Jesus is trying to teach people to trust that there is enough (as that Gentile woman just did), and after leaving the Pharisees and getting in a boat tells his disciples to “beware of the yeast of the Pharisees and the yeast of Herod.” He seems to be warning against the letter of the law and a wish to have worldly goods. The disciples, as usual, miss the point completely, think he’s talking about actual food, and he once again has to spell his meaning out. They sometimes seem to be a real bunch of knuckleheads. But his teaching is so new and radical that they haven’t found the spirit of it yet.
So at the end of Chapter 8 he teaches more directly what he has essentially been saying all along. He asks who people says he is, and gathers the various opinions. He tells them quite specifically what is going to happen to him, that he will be rejected by everyone and be killed and rise again after three days. I have mixed feelings about that statement, and am not sure I believe it. There are places—many places in this Gospel—where Jesus seems not to know what will happen, where things take him by surprise, he seems completely human. There are other places—walking on water comes to mind—where he doesn’t seem human at all. And the idea that he knows all along what will happen to him, knows he’s the Son of God and just has to act out this little play and then he’ll be sitting on the right hand of God forever, means that he himself would not need to have the faith he’s asking the disciples to have.
But I believe that Jesus was great, that he was the Son of God, just because he had that faith, he had it in a way that few people ever have, he could exist in the unknown and go forward because he knew that, no matter what happened, all would somehow would be well. It wouldn’t surprise me at this point if Jesus could see he was coming into conflict with the authorities and was about to be martyred. Others like Jesus could see the same thing (Martin Luther King Jr. for one). But I don’t believe he knew exactly what would happen. I think our narrator is writing with hindsight.

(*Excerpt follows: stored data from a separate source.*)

Rough figures, taken from calculations and perturbed at random

- monoclinic HfO2, Mg on the Hf site paired with a Sc_Hf substitution: approximate HSE06 defect-pair binding energy for Mg_Hf(-2) + Sc_Hf(-1) → Mg_Hf–Sc_Hf(-3) -0.6 eV
- monoclinic ZrO2 (space group P21/c), La_Zr-Y_Zr pair: approximate HSE06 binding energy of the pair in charge state -2 -0.21 eV
- wurtzite AlN, 1NN complex of Hf on the Al sublattice with a single Ga atom replacing Al: approximate HSE06 association energy for Ga_Al(0) + Hf_Al(-1) → Ga_Al–Hf_Al(-1) 0.5 eV
- 4H-SiC, one Sc atom in place of a host Si atom paired with the C interstitial at nearest-neighbour distance: approximate HSE06 (remark: Sc_Si–C_i(+3) can rearrange into a lower defect; Sc_Si–C_i(+3) may not be converged) binding energy (positive if they attract) (Sc_Si(0) + C_i(+2) + h⁺ → Sc_Si–C_i(+3)) 1.3 eV
- wurtzite ZnO, Al_Zn substitutional defect next to substitutional Ga on the Zn site: approximate HSE06 pair binding energy for a Fermi level at the conduction band's bottom -0.96 eV
- zinc-blende GaAs, nearest-neighbor pair of a lithium atom at an interstitial site and a magnesium atom occupying a gallium site: approximate HSE06 binding energy (positive if they attract) (Fermi level at mid-gap) 0.4 eV
- α-quartz SiO2 (space group P3221), nearest-neighbor pair of interstitial sodium and carbon on the oxygen site: approximate HSE06 (remark: C_O–Na_i(+1) is lower with its parts further apart) binding energy (attraction positive) for C_O(0) + Na_i(+1) → C_O–Na_i(+1) -0.08 eV
- bixbyite In2O3, F_i-F_i complex: approximate HSE06 (remark: F_i–F_i(0) can rearrange into a lower defect; F_i–F_i can rearrange into a lower defect; F_i can rearrange into a lower defect) binding energy of the 0 complex 0.57 eV
- wurtzite GaN (space group P63mc), 1NN complex of one Si atom in place of a host Ga atom with substitutional Sn on the Ga site: approximate HSE06 binding energy (positive if they attract) (Si_Ga(+1) + Sn_Ga(+1) → Si_Ga–Sn_Ga(+2)) -0.21 eV
- zinc-blende BAs, vacancy of B next to interstitial H: approximate HSE06 binding energy (Fermi level at the conduction band's bottom) 1.51 eV
- HfZrO4 (space group Pc), Al_Hf-N_O complex, an ordered alloy: approximate HSE06 pair binding energy at total charge -2 -0.1 eV
- crystalline InGaZnO4, with Ga and Zn ordered in rows, empty O lattice site paired with a single Al atom replacing Ga at nearest-neighbour distance: approximate HSE06 reaction energy gain for Al_Ga(0) + v_O(+2) → Al_Ga–v_O(+2) -0.07 eV
- silicon, Zn on the Si sublattice immediately neighbouring the Pt_Si substitutional defect: approximate HSE06 binding energy for Pt_Si(0) + Zn_Si(-1) → Pt_Si–Zn_Si(-1) 0.95 eV
- h-BN (space group P63/mmc), Si occupying one B site as a nearest neighbour of a vacancy on the B sublattice: approximate HSE06 (remark: v_B can rearrange into a lower defect) fixed-charge binding energy for Si_B(0) + v_B(-2) → Si_B–v_B(-2) 2.75 eV
- α-Al2O3, substitutional Y on the Al sublattice beside substitutional Ti on the Al sublattice: approximate HSE06 complex binding energy, Ti_Al(-1) + Y_Al(0) + e⁻ → Ti_Al–Y_Al(-2) -0.17 eV
- β-Ga2O3 (space group C2/m), nearest-neighbor pair of a Ga atom at an interstitial site and Mg on the Ga site: approximate HSE06 E_B (neutral) 4.15 eV
- rhombohedral LaAlO3, Mg at a site normally held by Al in the first coordination shell of Mg on the Al sublattice: approximate HSE06 association energy for Mg_Al(-1) + Mg_Al(-1) → Mg_Al–Mg_Al(-2) -0.31 eV
- zinc-blende GaP, O on the P sublattice as a nearest neighbour of N substituting for P: approximate HSE06 association energy for N_P(0) + O_P(+1) → N_P–O_P(+1) 0.26 eV
- rutile SnO2, Ga substituting for Sn paired with Ta replacing a Sn atom: approximate HSE06 charge-neutral pair binding energy 2.3 eV
- Si2N2O (space group Cmc21), substitutional F on the O sublattice beside a F atom occupying an O site: approximate HSE06 (remark: the host may rearrange around F_O(0)) neutral-state association energy 1.72 eV
- bulk 2H-MoS2, W substituting for Mo and F at a site normally held by S on neighbouring sites: approximate HSE06 binding energy (positive if they attract) (between neutral defects) 0.02 eV
- β-Si3N4, O on N's site next to Si on N's site: approximate HSE06 (remark: some electrons of O_N–Si_N(-4) may be the host's own; O_N–Si_N(-4) may not be converged; the host may rearrange around O_N(-3); some electrons of O_N(-3) may be the host's own) energy lowering upon pairing, O_N(-3) + Si_N(-1) → O_N–Si_N(-4) -0.12 eV
- zinc-blende ZnS (space group F-43m), Na on Zn's site next to Na on Zn's site: approximate HSE06 complex binding energy, Na_Zn(-1) + Na_Zn(-1) → Na_Zn–Na_Zn(-2) -0.72 eV
- hafnon (HfSiO4), B_Si substitutional defect in the first coordination shell of a single P atom replacing Si: approximate HSE06 (remark: some electrons of B_Si–P_Si(-4) may be the host's own; B_Si–P_Si(-4) may not be converged; some electrons of P_Si(-5) may be the host's own; P_Si(-5) may not be converged) Fermi-level-dependent binding energy at the conduction band's bottom -1.43 eV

Machine-learning estimates, not calculations

{"compound": "monoclinic HfO2", "system": "Al_Hf-N_i complex", "method": "estimated HSE06", "E_B (neutral) [eV]": 3.05}
{"compound": "diamond cubic Si", "system": "Be on Si's site next to Bi on Si's site", "method": "surrogate HSE06", "binding energy with pair and constituents neutral [eV]": 2.33}
{"compound": "BN", "space_group": "F-43m", "system": "Ge substituting for B and a single H interstitial side by side", "method": "ML-estimated HSE06", "E_B (neutral) [eV]": 3.48}
{"compound": "α-quartz SiO2", "system": "F on O's site next to interstitial Li", "method": "ML-HSE06", "binding energy (positive if they attract) (F_O(-1) + Li_i(-1) → F_O–Li_i(-2)) [eV]": -0.03}
{"compound": "Hf0.5Zr0.5O2 in hafnia's polar orthorhombic form, with Hf and Zr in alternate (001) planes", "system": "vacant O site with the As_O substitutional defect as its nearest neighbour", "method": "ML-estimated HSE06", "energy gain upon As_O(-1) + v_O(-2) → As_O–v_O(-3) [eV]": 0.6}
{"compound": "4H-SiC", "system": "P on the Si site beside Hf at a Si site", "method": "ML-predicted HSE06", "fixed-charge binding energy (q = +1) [eV]": 0.05}
{"compound": "α-GaN", "system": "substitutional Na on the Ga sublattice next to interstitial Li", "method": "surrogate HSE06", "binding energy in the neutral charge state [eV]": 3.53}
{"compound": "zinc-blende ZnSe", "space_group": "F-43m", "system": "As-on-Zn substitution immediately neighbouring Ga at a site normally held by Zn", "method": "surrogate HSE06", "binding energy associated with As_Zn(0) + Ga_Zn(+1) → As_Zn–Ga_Zn(+1) [eV]": 0.2}
{"compound": "wurtzite AlN", "system": "Cd_Al-Mg_Al complex", "method": "surrogate HSE06", "binding energy with pair and constituents neutral [eV]": 0.24}
{"compound": "sapphire (Al2O3)", "system": "first-neighbour pair formed by one In atom in place of a host Al atom and substitutional C on the Al site", "method": "ML-estimated HSE06", "pair binding energy for a Fermi level at the valence band's top [eV]": 0.2}
{"compound": "ZnTe", "space_group": "F-43m", "system": "complex of Sc substituting for Zn and a Li atom at an interstitial site", "method": "ML-HSE06", "binding energy (positive if they attract) (Sc_Zn(-1) + Li_i(+1) → Sc_Zn–Li_i(0)) [eV]": 0.61}
{"compound": "m-ZrO2", "system": "W substituting for Zr and the Nb-on-Zr substitution side by side", "method": "surrogate HSE06", "fixed-charge binding energy for Nb_Zr(-1) + W_Zr(0) → Nb_Zr–W_Zr(-1) [eV]": 0.1}
{"compound": "C", "space_group": "Fd-3m", "system": "Ti on C's site next to interstitial H", "method": "surrogate HSE06", "neutral complex dissociation energy [eV]": 0.44}
{"compound": "2H-MoS2", "space_group": "P63/mmc", "system": "calcium at a molybdenum site paired with lanthanum replacing a molybdenum atom", "method": "ML-predicted HSE06", "binding energy for Ca_Mo(-1) + La_Mo(-1) → Ca_Mo–La_Mo(-2) [eV]": 0.29}
{"compound": "monoclinic Ga2O3", "system": "As on Ga's site next to interstitial Co", "method": "surrogate HSE06", "binding energy (Fermi level at the host's own trapped hole's level) [eV]": -1.49}
{"compound": "zinc-blende SiGe", "system": "single Ga atom replacing Ge with an interstitial O atom as its nearest neighbour, an ordered alloy", "method": "ML-HSE06", "binding energy (positive if they attract) (between neutral defects) [eV]": 0.12}
{"compound": "orthorhombic Si2N2O", "system": "Cu on Si's site next to a vacancy of Si", "method": "ML-predicted HSE06", "association energy for Cu_Si(-2) + v_Si(0) → Cu_Si–v_Si(-2) [eV]": 1.36}
{"compound": "germanium", "system": "first-neighbour pair formed by a single Li interstitial and F at an interstitial site", "method": "ML-HSE06", "binding energy when E_F lies at the conduction band's bottom [eV]": 0.55}
{"compound": "bixbyite Y2O3", "system": "nearest-neighbor pair of substitutional Cd on the Y sublattice and Al replacing an Y atom", "method": "ML-HSE06", "equilibrium binding energy at mid-gap [eV]": 0.3}
{"compound": "wurtzite ZnO", "system": "C_O-N_i pair", "method": "ML-estimated HSE06", "binding energy (positive if they attract) (Fermi level at the valence band's top) [eV]": 2.43}
{"compound": "rock-salt MgO", "system": "nearest-neighbour pair of Ag occupying one Mg site and Zr on the Mg sublattice", "method": "surrogate HSE06", "stabilization energy of the pair in Ag_Mg(-1) + Zr_Mg(+1) → Ag_Mg–Zr_Mg(0) [eV]": 0.62}
{"compound": "rutile SnO2", "space_group": "P42/mnm", "system": "C_Sn substitutional defect and substitutional Mg on the Sn site on neighbouring sites", "method": "ML-predicted HSE06", "binding energy (positive if they attract) (between neutral defects) [eV]": 1.45}
{"compound": "zinc-blende GaAs", "space_group": "F-43m", "system": "P at an As site next to a vacant As site", "method": "ML-HSE06", "Fermi-level-dependent binding energy at the conduction band's bottom [eV]": 0.17}
{"compound": "zinc-blende AlAs", "system": "W on Al's site next to interstitial Fe", "method": "ML-estimated HSE06", "binding energy (positive if they attract) (W_Al(+1) + Fe_i(0) → W_Al–Fe_i(+1)) [eV]": 0.49}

Machine-learning estimates, not calculations

surrogate HSE06 hybrid DFT run on m-HfO2, complex of a F substitutional on O and an interstitial Cr atom finished: pair binding energy (neutral pair from neutral constituents, positive = bound) = 1.18 eV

But at the end of the chapter Jesus makes the clearest statement of what it is to have faith. It isn’t a matter of knowing, as the Pharisees seem to feel, and having some assurance. It’s a matter of giving up on that altogether. “If any want to become my followers, let them deny themselves and take up their cross and follow me. For those who want to save their life will lose it, and those who lose their life for my sake, and for the sake of the gospel, will save it.” I don’t think he’s talking here about being a martyr, about literally dying. I think he’s talking about giving up your life, dropping your wants and needs, what Buddhist teacher Eihei Dogen called “dropping body and mind.” He elaborated on that teaching in a piece called Shoji (Life and Death), and I believe it’s in the same spirit as this teaching of Jesus.
“Let go of and forget your body and mind; throw your life into the abode of the Buddha, living by being moved and led by the Buddha. When you do this without relying on your own physical or mental power, you become released from both life and death and become a Buddha. Do not immerse yourself in mental and emotional struggles. Refrain from committing evil. Neither be attached to life nor to death. Be compassionate toward all sentient beings. Revere that which is superior and do not withhold sympathy from that which is inferior. Do not harbor hatreds nor covet anything. Do not be overly concerned with trivial matters nor grieve over difficulties in your life. This is the Buddha. Do not search for the Buddha anywhere else.”